Michaelson is the same way about photographs. He's never been into celebrity glossies. He collects old passports, ID cards and newspaper clippings. He looks for ordinary people from the past.

Michaelson's hobby turned into an obsession when he was browsing eBay, and he came across a mug shot from the 1930s of a petty thief from Minnesota. It was stapled to a card with fingerprints and a crime report. Michaelson describes him as "a man who was arrested for having two pairs of pants in his possession that he could not account for."

The Latino man had curly carefully coiffed hair, wore a tie, scarf and plaid button up shirt. He gave the camera a deep, stoic stare. The photo itself was a beautiful, high-quality silver print.

Michaelson immediately fell in love with mug shots. He says they may be small, but they're heavy. "The thing that gets me excited about mug shots is something that makes them different from a passport photo or a driver's license photo: when the shutter clicks on that camera, there's trouble."

He started buying mug shots off the Internet and from antique dealers. Some of them date back to the 1870s. At first it was just a three-ring binder's worth. But over the course of a decade, he accumulated stacks of binders, then boxes and boxes and boxes filled with mug shots. They now fill most of his tiny one-bedroom apartment. It is the largest collection of mug shots in the world.

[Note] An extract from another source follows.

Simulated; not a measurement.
{"formula": "Cd3PCl3", "space_group": "P-3m1", "property": "refractive index and optical absorption", "method": {"name": "r²SCAN+rVV10 by independent particles, moved to HSE06's gap, without excitons, local fields, phonons or spin–orbit coupling", "program": "dft", "known_error": "In our tests on 54 crystals with direct gaps over 1.2 eV, it missed the refractive index measured below the gap by 3% on average, while Abbe numbers were about a quarter too high, and absorption near the edge was often only half the measured."}, "notes": ["The onsets share the error of HSE06's gap. In our tests on 150 semiconductors to which it gave 1 to 4 eV, HSE06 missed the measured gap by 0.3 eV on average, and was up to about 1 eV too narrow in ionic ones.", "The remaining notes are on the crystal's structure and ground state.", "The gap in r²SCAN+rVV10 is typically 20 to 30% too narrow, by our tests."], "values": {"refractive_index_at_long_wavelengths": 2.12, "electronic_permittivity": 4.49, "refractive_index_at_589_nm": 2.21, "refractive_index_at_589_nm_by_polarisation": {"across c": 2.19, "along c": 2.27}, "birefringence_at_long_wavelengths": 0.069, "birefringence_at_589_nm": 0.081, "abbe_number": 15, "onset_of_direct_absorption_at_1_per_μm_eV": 3.17, "onset_above_band_gap_eV": 0.25, "onset_of_direct_absorption_at_10_per_μm_eV": 4.22, "direct_absorption_at_589_nm_per_μm": 0, "efficiency_of_an_ideal_solar_cell_0.5_μm_thick_by_direct_absorption_percent": 2.8}, "structure": {"cell": {"a": 7.633, "c": 7.101}, "sites": [["Cd", "1a", 0, 0, 0], ["Cd", "2d", "1/3", "2/3", 0.0073], ["Cd", "3f", 0.5, 0, 0.5], ["P", "2d", "1/3", "2/3", 0.3519], ["Cl", "6i", 0.1695, 0.8305, 0.8026]], "relaxed_in": "r²SCAN+rVV10", "starting_structure": "a calculated one from the Materials Project"}, "ground_state": {"method": "r²SCAN+rVV10", "program": "dft", "energy_above_hull_meV_per_atom": 4, "magnetic_order": "none"}, "notes_on_the_results": {"notes": ["Every transition is moved up by 0.64 eV, which makes the least direct gap 3.07 eV, as in HSE06. The band gap in HSE06 is 2.92 eV, and without phonons nothing is absorbed between the two.", "The transition across r²SCAN+rVV10's least direct gap, at Γ, is forbidden or nearly so: its Kane energy 2|p|²/m is under 0.01 eV. The first transition at that point whose mean Kane energy is 1 eV or more lies 0.08 eV higher.", "Some polarisation reaches 1 per μm at 3.15 eV, and at 3.56 eV all of them do, a spread of 0.41 eV. By axis, it is first reached at 3.15 eV across c and 3.56 eV along c.", "Up to 10 eV, the mean ε₂, smoothed, has peaks of 10 at 5.8 eV and 4.7 at 8.0 eV.", "Sunlight (AM1.5G) offers 2.3 mA/cm² above the band gap of 2.92 eV, of which a film 500 nm thick on a mirror, with no reflection at its front, absorbs 1.2 by direct transitions. With only the radiative loss of a perfect absorber with that gap, a film's efficiency would be 2.8%."]}, "run_times": {"this_property": ["HSE06 single point with band energies (14 atoms, 36 k-points, bands at 3 k-points): 27 s on 16 vCPUs (AMD EPYC).", "r²SCAN+rVV10 single point with independent-particle optics, 2 runs (14 atoms, 4×4×4 k-mesh): 26 s (1 k-point for the optics, 25 empty bands) and 10 min (66 empty bands) on 4 vCPUs (AMD EPYC).", "Together these used 51 vCPU-minutes."]}}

"I have rich people and poor people, I have children, old folks," he explains. "I've got every kind of hooker and transvestite you can possibly imagine." A fashion historian has already used Michaelson's collection to map clothing trends. And the crime reports document the days when one could be arrested for "immoral purposes," huckstering and flim-flam.

But Michaleson is interested in these photos as a collection of individuals. Like a kid digging through baseball cards, Michaelson sifts through piles of mug shots, hunting for his favorite faces. "Different photos grab me for different reasons, but there's definitely a feeling. I know it when I see it. It reaches out, it grabs you, it pokes, it pinches you."

He pulls out a photo of a weathered old man with sad, sunken eyes looking for forgiveness. Another keeper is a 12-year-old car thief with a slick blond pompadour. He gives the camera a hardened sneer.

Michaelson describes a favorite, "This one! Look at this black lady with this hairdo; 1941 and she's got like some kind of Grace Jones squared off Afro in the profile. And she almost looks like an African Queen or something. She's got this nobility about her."

Michaelson's favorites end up on his Flickr site or a gallery wall. And the ones he doesn't like stay home. "I have some at home in a box at the bottom of my closet. These guys that just look so evil. I mean they're scary to look at. I don't even want to handle the photos because I feel like that evil is going to rub off some how." Michaelson isn't interested in scaring people. He wants to inspire empathy.

On opening night of his "Least Wanted" exhibit in Chicago, it's clear that he has succeeded. Gallery goers aren't seeing these as faces of "the bad guys." They're seeing friends and family.

One woman remarks, "I see things in all of these faces that remind me of somebody I know."

"Our buddy Kunal Kalkarnie looks exactly like that guy over there!" one man says.

"You start seeing people on the walls, and then you start looking for family. And then you turn around and look at the room and you're like 'Whoah, they're all in mug shots and don't know it!'" another says.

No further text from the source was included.